Apple Inc. Ordered to Pay $2 Million to Settle Lawsuit over Pay, Meal and Rest Periods


San Diego, CA: A lawsuit that appeared to fly under the radar last year in spite of involving what is considered one of the largest corporations in the world, resulted in an order for Apple Inc. to pay $2 million to class participants in a class action lawsuit alleging missed meal breaks, rest periods and failure to pay employees in a timely manner. Meal breaks and rest periods are mandated by California law as a means to ensure employees are well rested and nourished, and not overcome by working too many hours at a time without pause for food and rest, potentially leading to an unsafe situation. The California Division of Labor Enforcement is one such branch of the California legislative authority mandating employers, small and large, to look out for the rights, and wellbeing of their employees.

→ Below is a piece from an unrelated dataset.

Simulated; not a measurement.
{"formula": "Sr5AuP", "space_group": "P2_1/m", "property": "orbital make-up of the electronic states", "method": {"name": "r²SCAN, with Löwdin's projections of the states", "program": "our DFT code", "known_error": "In our tests on 61 crystals, our DFT code and VASP agreed within 0.05 eV on a centre and 1 point on a share nine times in ten, but another choice of orbitals often changes a share by 10 to 60% of itself, and typically moves a centre by 0.1 eV, or by 0.3 for an early metal's d and 0.7 for a metal's p."}, "notes": ["Our DFT code projects the states on free atoms' orbitals, made orthogonal by Löwdin's method, and our own script averages over energy, so counts and shares are approximate.", "A shell's centre is the mean energy of the middle 80% of its filled states, over all its element's atoms, and its marks are the means around their 10% and 90% points. Its count includes its share of the bonds, so a formally empty shell has one too.", "Energies are from the Fermi level, and states are counted down to −12 eV, or −17 for P 3p. A shell may have gaps between its marks, so its centre is a mean and needn't be a level. Weight in a distant band can pull a mark far out, and the centre too.", "Densities of states are of both spins, and are converged to about 5%, except beside narrow peaks and in dips. Those at the Fermi level are averaged over about 0.1 eV, so beside a steep edge they take in its tail.", "The rest of the states lies in shells that aren't named, such as most elements' outer s, or in no orbital, as between the atoms. Most metals' empty p shells aren't projected on, so their neighbours' counts and shares take in part of that weight.", "The empty d shell of Sr is projected on for the shares, and not for the counts.", "The d shell of Sr is wide enough to take in part of the neighbours' states, so its weight at the Fermi level can be too high.", "These states are calculated without spin–orbit coupling, which would split Au 5d.", "The remaining notes are on the crystal's structure and ground state.", "r²SCAN can give a metal moments that are too large, or that the real one lacks, and can choose the wrong order."], "caution": "The crystal's structure or ground state is in some doubt; see the notes after the results.", "values": {"filled_shells": {"Au 5d": {"electrons_per_atom": 9.9, "centre_eV": -4.63, "lower_mark_eV": -4.8, "upper_mark_eV": -4.5}, "P 3p": {"electrons_per_atom": 5.0, "centre_eV": -2.08, "lower_mark_eV": -2.7, "upper_mark_eV": -1.1}}, "states_at_the_fermi_level_per_eV_per_atom": 0.44, "mean_states_per_eV_per_atom_in_ranges_from_the_fermi_level": {"−1.5 to 0 eV": 0.52, "−0.3 to 0 eV": 0.58, "0 to 0.3 eV": 0.48, "0 to 1.5 eV": 0.91}, "shares_at_the_fermi_level_percent": {"Sr 4d": 68, "P 3p": 3, "Au 5d": 1, "the rest": 29}, "states_at_the_fermi_level_per_eV_per_atom_of_its_element": {"Sr 4d": 0.42, "Au 5d": 0.017, "P 3p": 0.078}}, "structure": {"cell": {"a": 8.041, "b": 4.32, "c": 17.075, "beta": 90.91}, "sites": [["Sr", "2e", 0.0625, 0.25, 0.2091], ["Sr", "2e", 0.1314, 0.25, 0.5921], ["Sr", "2e", 0.4008, 0.25, 0.8019], ["Sr", "2e", 0.6244, 0.25, 0.5915], ["Sr", "2e", 0.7858, 0.25, 0.0009], ["Au", "2e", 0.6268, 0.25, 0.3399], ["P", "2e", 0.0835, 0.25, 0.8914]], "relaxed_in": "r²SCAN", "starting_structure": "a calculated one from the Alexandria database"}, "ground_state": {"method": "r²SCAN", "program": "our DFT code", "energy_above_hull_meV_per_atom": 42, "magnetic_order": "ferromagnetic", "kind_of_order_is_decided_in_this_method": false}, "notes_on_the_results": {"notes": ["Within 1.5 eV of the Fermi level the density of states, per eV and atom and averaged over about 0.1 eV, is highest (1.31) at +1.30 eV. Within 1.5 eV of the Fermi level it is lowest (0.36) at −0.75 eV.", "The remaining notes are on the crystal's structure and ground state.", "The magnetic order is undecided, since no order with opposed spins was tried."]}, "run_times": {"this_property": ["Our DFT code, r²SCAN single point with density of states, 2 runs (14 atoms, 120 k-points, 480-point k-mesh for the density of states, spin-polarised): 7.9 to 9.5 min each on 16 vCPUs (AMD EPYC).", "Our DFT code, r²SCAN single point with density of states, 2 runs (14 atoms, 364 k-points, 480-point k-mesh for the density of states, spin-polarised): 16 to 17 min each on 32 vCPUs (AMD EPYC).", "Our DFT code, r²SCAN single point with density of states, with its SCF unconverged, 2 runs (14 atoms, 364 k-points, 480-point k-mesh for the density of states, spin-polarised): 10 to 11 min each on 16 vCPUs (AMD EPYC).", "Together these used 28 vCPU-hours.", "Of these, the runs added for the analysis of the shells (methods run: r²SCAN) used 14 vCPU-hours.", "Of these, the runs added for the analysis of the Fermi level (methods run: r²SCAN) used 14 vCPU-hours.", "A calculation may also rest on runs that weren't added for it."]}}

According to an online report by CNN tech (12/15/16), the lawsuit was filed in 2011 by four individuals employed by Apple in San Diego.

Plaintiffs were identified as Joseph Lane Carco, Ramsey Hawkins, Ryan Goldman and Brandon Felczer, the latter serving as the lead plaintiff in what evolved to a class action lawsuit when the case was granted class certification in 2013 (Felczer et al v. Apple Inc., Case No. 37-2011-00102593, in the Superior Court of the State of California, San Diego).

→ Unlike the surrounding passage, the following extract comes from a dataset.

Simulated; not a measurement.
{"formula": "AgGaAt4", "space_group": "I-4", "property": "spin–orbit splittings at the band edges", "method": {"name": "r²SCAN with spin–orbit coupling", "program": "dft", "known_error": "In our tests on 11 semiconductors with no atom heavier than tellurium, r²SCAN's split-off energies were typically 5% under the measured ones (in Carrier and Wei, arXiv:cond-mat/0403409), while its gaps are usually too narrow, and its spin splittings have had only one test against measurement (Sakano et al., arXiv:1205.3005)."}, "notes": ["The bands, and so the gap, were made self-consistent with spin–orbit coupling, with no atom moved.", "Coordinates of k are in the reciprocal axes of the conventional cell.", "The remaining notes are on the crystal's structure and ground state.", "Nearly all the compounds of At from which the hull is built are copies of like elements' compounds, so a missing competing phase is likelier than usual.", "Spin–orbit coupling, left out unless a result names it, is strong in At. In our r²SCAN tests it raised four astatides' formation energies by 0.2 eV per At atom, lowered KAtF₄'s by as much, and narrowed the astatides' gaps by up to 0.9 eV.", "The gap in r²SCAN+rVV10 is typically 20 to 30% too narrow, by our tests.", "With spin–orbit coupling a gap in r²SCAN+rVV10 is usually too narrow, so it needn't be nearer the real one than the gap without."], "values": {"r²SCAN_gap_without_the_coupling_eV": 1.82, "r²SCAN_gap_with_the_coupling_eV": 0.99, "valence_top_at": "near k = (0.01, 0.01, 0)", "conduction_bottom_at": "near k = (0.01, 0.01, 0)", "valence_spin_splitting_meV": 5, "valence_spin_splitting_coefficient_α_eV_Å": 0.22, "conduction_spin_splitting_meV": 17, "conduction_spin_splitting_coefficient_α_eV_Å": 0.62}, "structure": {"cell": {"a": 6.471, "c": 11.802}, "sites": [["Ag", "2a", 0, 0, 0], ["Ga", "2c", 0, 0.5, 0.25], ["At", "8g", 0.2204, 0.2349, 0.3748]], "relaxed_in": "r²SCAN+rVV10", "starting_structure": "a guess, made by putting other elements into another crystal's structure, with its cell estimated from like compounds, by learned potentials and a fit to DFT's volumes"}, "ground_state": {"method": "r²SCAN+rVV10", "program": "dft", "energy_above_hull_meV_per_atom": 0, "magnetic_order": "none"}, "notes_on_the_results": {"notes": ["Without the coupling, the valence edge at Γ has three levels within 54 meV. With it, the second pair of levels there lies 86 meV lower than the first, and the third 1.56 eV lower. The closest fit to one threefold level has a split-off energy of 1.52 eV. That doesn't count as a value, since without the coupling another level lies 1.30 eV lower, and the coupling here may be strong enough to mingle the two.", "Without the coupling, the conduction edge isn't a threefold level that lies clear of the other bands, so it gets no split-off energy.", "Spins at the valence edge: the band's two branches lie 4.8 meV apart. The edge lies 0.011 Å⁻¹ from Γ, where time reversal makes them meet, and 1.2 meV higher than the band there. Near Γ they part by 2αk, with a linear coefficient α of 0.22 eV Å across [0 0 1] and next to nothing along it. The spins turn the opposite way to k as k goes round the point, in Dresselhaus's pattern. Their component along any one axis makes up at most 50% of their squared length, with each direction of k weighted by its splitting squared. Rashba's pattern makes up 0% of the spins' squared length, with the same weights.", "Spins at the conduction edge: the band's two branches lie 17 meV apart. The edge lies 0.014 Å⁻¹ from Γ, where time reversal makes them meet, and 4.1 meV lower than the band there. Near Γ they part by 2αk, with a linear coefficient α of 0.62 eV Å across [0 0 1] and next to nothing along it. The spins turn the opposite way to k as k goes round the point, in Dresselhaus's pattern. Their component along any one axis makes up at most 50% of their squared length, with each direction of k weighted by its splitting squared. Rashba's pattern makes up 0% of the spins' squared length, with the same weights."]}, "run_times": {"this_property": ["r²SCAN single point, 2 runs (6 atoms): 15 s (36 k-points) and 38 s (144 k-points) on 4 vCPUs (Intel Xeon).", "r²SCAN single point with band energies, 2 runs (6 atoms, 36 k-points): 19 s (bands at 3 k-points) and 54 s (bands at 49 k-points) on 4 vCPUs (Intel Xeon).", "r²SCAN+SOC single point with band energies (6 atoms, 36 k-points, with a search for the band edges over many further k-points): 3.3 min on 16 vCPUs (Intel Xeon).", "Together these used 61 vCPU-minutes."]}}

The plaintiffs asserted that Apple denied them of their rights as entrenched in California labor law. Those statutes require that employers provide hourly workers a 30 minute meal period when toiling more than five hours a day. Employers are also required to provide 10 minute rest breaks for every four hours worked.

Plaintiffs asserted that Apple dropped the ball on this, although CNN tech noted that Apple made changes to their scheduling policy in 2012 – the year after the lawsuit was initially brought, and the year before the lawsuit was certified as a class action.

According to the Court record associated with the lawsuit, Apple also stood accused of “failure to furnish accurate itemized wage statements, and failure to timely pay wages on the end of employment,” amongst other allegations.

California observes strict guidelines as to when employees are to receive their final wages, according to provisions in California Labor Code Sections 201, 201.5, 202, 208, and 227.3 amongst others applicable to various situations.

To the allegation of failure to timely pay wages at the end of employment, Court documents show that lead plaintiff Felczer ended his employment with Apple on November 23, 2011. Felczer, according to documents, provided more than 72 hours advance notice as to when he intended to end his association with the employer. It should be noted that in California, there is no requirement for an employee to provide advance notice of intent to leave a job.

The lawsuit noted that Felczer was provided with his final check two days after ending his employment, with said check provided November 25, 2011. California Labor Code Section 202 requires that an employee who gives at least 72 hours’ notice and leaves on the day noted in his resignation, must receive all final wages on that day.

Four days after that, on November 29, Apple was accused of paying Felczer an inadequate amount of waiting time penalties.

There were other examples of alleged delays over issuing final wages. Plaintiff Carco, according to Court documents, resigned from Apple’s employ on, or about June 20, 2008. Court documents associated with the lawsuit suggest Carco did not receive his final paycheck until July 1 of that year. California Labor Code Section 202 stipulates that employees who don’t give advance notice must receive their final wages within 72 hours.

Plaintiff Goldman’s employment was terminated by Apple on January 11, 2011. The lawsuit asserts Goldman’s final check was not drafted until February 4, 2011 and not received by the plaintiff until February 7 of that year. According to California Labor Code Sections 201 and 227.3, “an employee who is discharged must be paid all of his or her wages, including accrued vacation, immediately at the time of termination.”

CNN tech reported that Apple did not immediately respond to a request for comment.

The Division of Occupational Safety and Health for the State of California is but one example of State governance with a mandate to keep employees safe, and to maintain a healthy work environment that doesn’t put the employee at undue risk under Title Eight of the California Code of Regulations.

However, the arm of governance which enforces areas such as meal breaks and rest periods falls under the mandate of the Division of Labor Standards Enforcement (DLSE), under the umbrella of the Office of the California Labor Commissioner. To that end, DLSE regulations cover areas of workplace law that are not site-specific, such as access to rest periods and meal breaks, and wage and hour issues.

The lawsuit was centered on issues within the jurisdiction of DLSE.